Written by Tracy Fey
This February, we have reflected on the individuals who have left a lasting legacy on Black history in the United States. Let’s take a look at some iconic names of Black history, the meanings behind those names, and their enduring namesakes.
The name Sojourner comes from the English word sojourn, meaning “a temporary stay”. The word sojourn itself derives roughly from the Latin subdiurnare "to spend the day".
She was born Isabella Baumfree in New York in 1797, and spoke only Dutch until she was 9 years old. When she was emancipated as an adult, she left the city to travel the countryside and preach her message of abolition; it was at this point that she decided to change her name to Sojourner Truth.
Since her death in 1883, her legacy has been represented in numerous American namesakes, including Sojourner Truth Library at New Paltz State University; The House of Sojourner Truth at King’s College, located inside the Empire State Building; and perhaps the most true to meaning, the NASA Mars Pathfinder mission’s robotic rover named Sojourner.
Booker T. Washington
The name Booker comes from an English occupational surname meaning “maker of books”.
He was born into slavery in 1856, but from his earliest years, he was known only as “Booker”; for many slaves, it was customary of the times to not have any middle name or surname. His mother later informed him that upon his birth, she had initially named him Booker Taliaferro (a prominent family name in eastern Virginia and Maryland), but the second name never caught on. When Booker and his family were emancipated in 1865, he needed a surname to enroll in school, so he took his stepfather’s first name, Washington. Around this same time, he decided to readopt his middle name Taliaferro, and became Booker T. Washington.
As a leader in higher education and social progress, Washington has several prominent namesakes, including Booker T. Washington State Park in Tennessee; the SS Booker T. Washington, a liberty ship used in WWII; the Booker T. Washington Institutes at Tuskegee University and West Virginia University ; and fourteen Booker T. Washington High Schools around the country.

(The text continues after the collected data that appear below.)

DFT (r2SCAN) gives rhombohedral Ba$_{12}$SrPd$_7$ [R$\bar{3}$] an electronic DOS at the Fermi energy of 0.40 per eV per atom.
DFT (r2SCAN) gives rhombohedral Y$_2$MnRu$_3$ [R$\bar{3}$m] an electronic DOS at the Fermi energy of 0.78 per eV per atom.
DFT (r2SCAN) predicts that tetragonal Y$_4$MgS$_5$ [I4/m] has an electronic DOS at the Fermi energy of 0.34 per eV per atom.
DFT (r2SCAN) gives monoclinic Nd$_2$Re$_3$B$_6$ [C2/c] an electronic DOS at the Fermi energy of 0.39 per eV per atom.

Calculated properties

Compound & Space group & Functional & Reflectance at 450 nm [%] & Reflectance at 550 nm [%] & Reflectance at 633 nm [%] & Reflectance at 650 nm [%] \\
\hline
Mg$_4$LaSr$_3$ & P4/mmm, #123 & r2SCAN & 54 & 56 & 54 & 55 \\
Nb$_8$HfB$_{12}$ & Immm, #71 & r2SCAN & 49 & 51 & 53 & 53 \\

Within r²SCAN, platinum tin antimonide (Pt3Sn2Sb4) in Pm, #6 is found to have a K0 of 108 GPa. Within r²SCAN, GdYPt in Pnma is found to have a ρ_calc of 9.61 g cm⁻³, a ΔE vs. competing phases of 5 meV atom⁻¹, a crystal binding energy relative to isolated atoms of 5.57 eV/atom and a DOS(EF) of 0.72 per eV per atom. barium telluride (BaTe3) in P-42_1m, #113 was studied in a search for surface states (r2SCAN+rVV10), where its theoretical extent of unoccupied surface states into the band gap equals 0.00 eV, its theoretical band gap narrowing due to occupied surface states equals 0.15 eV and its theoretical energy range of the band gap covered by surface states equals 0.15 eV. Within r²SCAN, Y4Ag3In intermetallic in R-3m, #166 is found to have a r²SCAN adsorption energy of OH of -2.70 eV.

First-principles data

β-Ag2Te (P21/c), (010) surface, 4.4 Å film | r2SCAN | ionization energy: 4.4 eV
Pb2SeTe (R-3m), (11-20) surface, 8.9 Å film | HSE06 | ionization energy: 5.0 eV
GaS, 2D form | PBEsol | ionization energy: 6.3 eV
trigonal ordered Cd0.5Zn0.5Te (P3m1), (11-20) slab, 6.8 Å thick | PBE | ionization energy: 5.5 eV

DFT (PBE) predicts that Na₆O₂Te (Fm3̄m, cubic) has a volume of 22.6 Å3/atom. r2SCAN meta-GGA predicts that Ti₈Co₁₆Ga₃Ge₄C₂ (I4/mmm, tetragonal) has a largest site-resolved magnetic moment of 1.18 Bohr magnetons, a μ0M of 0.45 T, an absolute DOS spin polarization at EF of 100 % and a ferromagnetic stabilization energy relative to the lowest competing magnetic order of 35 meV per magnetic atom. r2SCAN+rVV10 gives Mg₂Cd₂O₃(OH)₂ (P3̄m1, trigonal) a volume of 9.9 Å3/atom. r2SCAN+U gives NiMnFe₂O₆ (R3, rhombohedral) a volume of 9.8 Å3/atom. r2SCAN+rVV10 predicts that Ca₄CrSe₅ (C2/m, monoclinic) has a magnetic moment of 0.00 μB/atom. DFT (PBE) gives Ni₂Be₂B₃ (C2/c, monoclinic) a magnetic moment of 0.00 μB/atom. r2SCAN meta-GGA gives Mn₂Be₃Ge (P6₃/mmc, hexagonal) a largest site-resolved magnetic moment of 3.09 Bohr magnetons, a μ0M of 0.00 T, an absolute DOS spin polarization at EF of 0.0 % and a ferromagnetic stabilization energy relative to the lowest competing magnetic order of -5 meV per magnetic atom. HSE06 hybrid DFT gives tetradymite-type Sb₂Te₂Se a calculated bandgap energy of 0.39 eV. As measured, it has a band gap of 0.34 eV (296 K, optical transmission). r2SCAN meta-GGA predicts that NiGa (P6/mmm, hexagonal) has an enthalpy of formation of -0.40 eV atom⁻¹. Experiment gives NiGa (Pm-3m) a formation enthalpy of -89.81 kJ/mol, or -0.4654 eV/atom (powder, 298 K, direct synthesis calorimetry). DFT (PBE) predicts that NaCeS₂ (R3̄m, rhombohedral) has a compression modulus of 38 GPa. r2SCAN+rVV10 gives B₇O₉F₃ (P1, triclinic) (nonmagnetic calculation) a ρ_calc of 2.09 g cm⁻³ and a cohesive energy per atom of 6.45 eV atom⁻¹. r2SCAN meta-GGA predicts that NaLi₅F₆ (P3̄m1, trigonal) has a ρ_calc of 2.76 g cm⁻³, a signed distance to the hull of all other phases (positive above) of 24 meV/atom and a cohesive energy per atom of 4.30 eV atom⁻¹. a Pourbaix diagram (r2SCAN+U, with tabulated energies of ions and oxides) gives Cs₂CoO₃ (C2/m, monoclinic) (pH: 14) a thermodynamic driving force for aqueous decomposition at pH 14 and a potential of 1.23 V of 0.49 eV atom⁻¹, a dissolved plus gaseous atom fraction on an O- and H-free basis (pH = 14, E = 1.23 V) of 67 % and a volume of oxygen-bearing solid decomposition products relative to the original volume at 1.23 V and pH 14 of 0.2. r2SCAN+U predicts that FeRhF6 (R-3) has a calculated smallest direct band-gap energy Eg,dir of 1.63 eV. HSE06 hybrid DFT gives Hf2Br3Cl3 (Amm2) a calculated smallest direct band-gap energy Eg,dir of 0.77 eV. r2SCAN meta-GGA predicts that CsNaPd₃Pb₄ (P6/mmm, hexagonal) has a calculated bandgap energy of 0.00 eV.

The name Thurgood is a contraction of the historically Puritan name Thoroughgood, literally meaning “thoroughly good”. It may also be descended from Thurgod, after the Norse god of thunder. Thurgood Marshall was indeed born Thoroughgood Marshall in 1908, but because he did not like the long spelling, he decided to shorten his name in the second grade.
As the first African-American Supreme Court Justice, Marshall has many namesakes relating to American law, education, and civil rights. In 1980, The University of Maryland School of Law named their library the Thurgood Marshall Law Library. The Twelfth Street YMCA Building located in Washington D.C. , which was the first African American chapter of the YMCA, was renamed The Thurgood Marshall Center in 2000. Finally, since 1993, Puerto Rico has given the annual Thurgood Marshall Award, which is given to the top student in civil rights at each of Puerto Rico’s four law schools.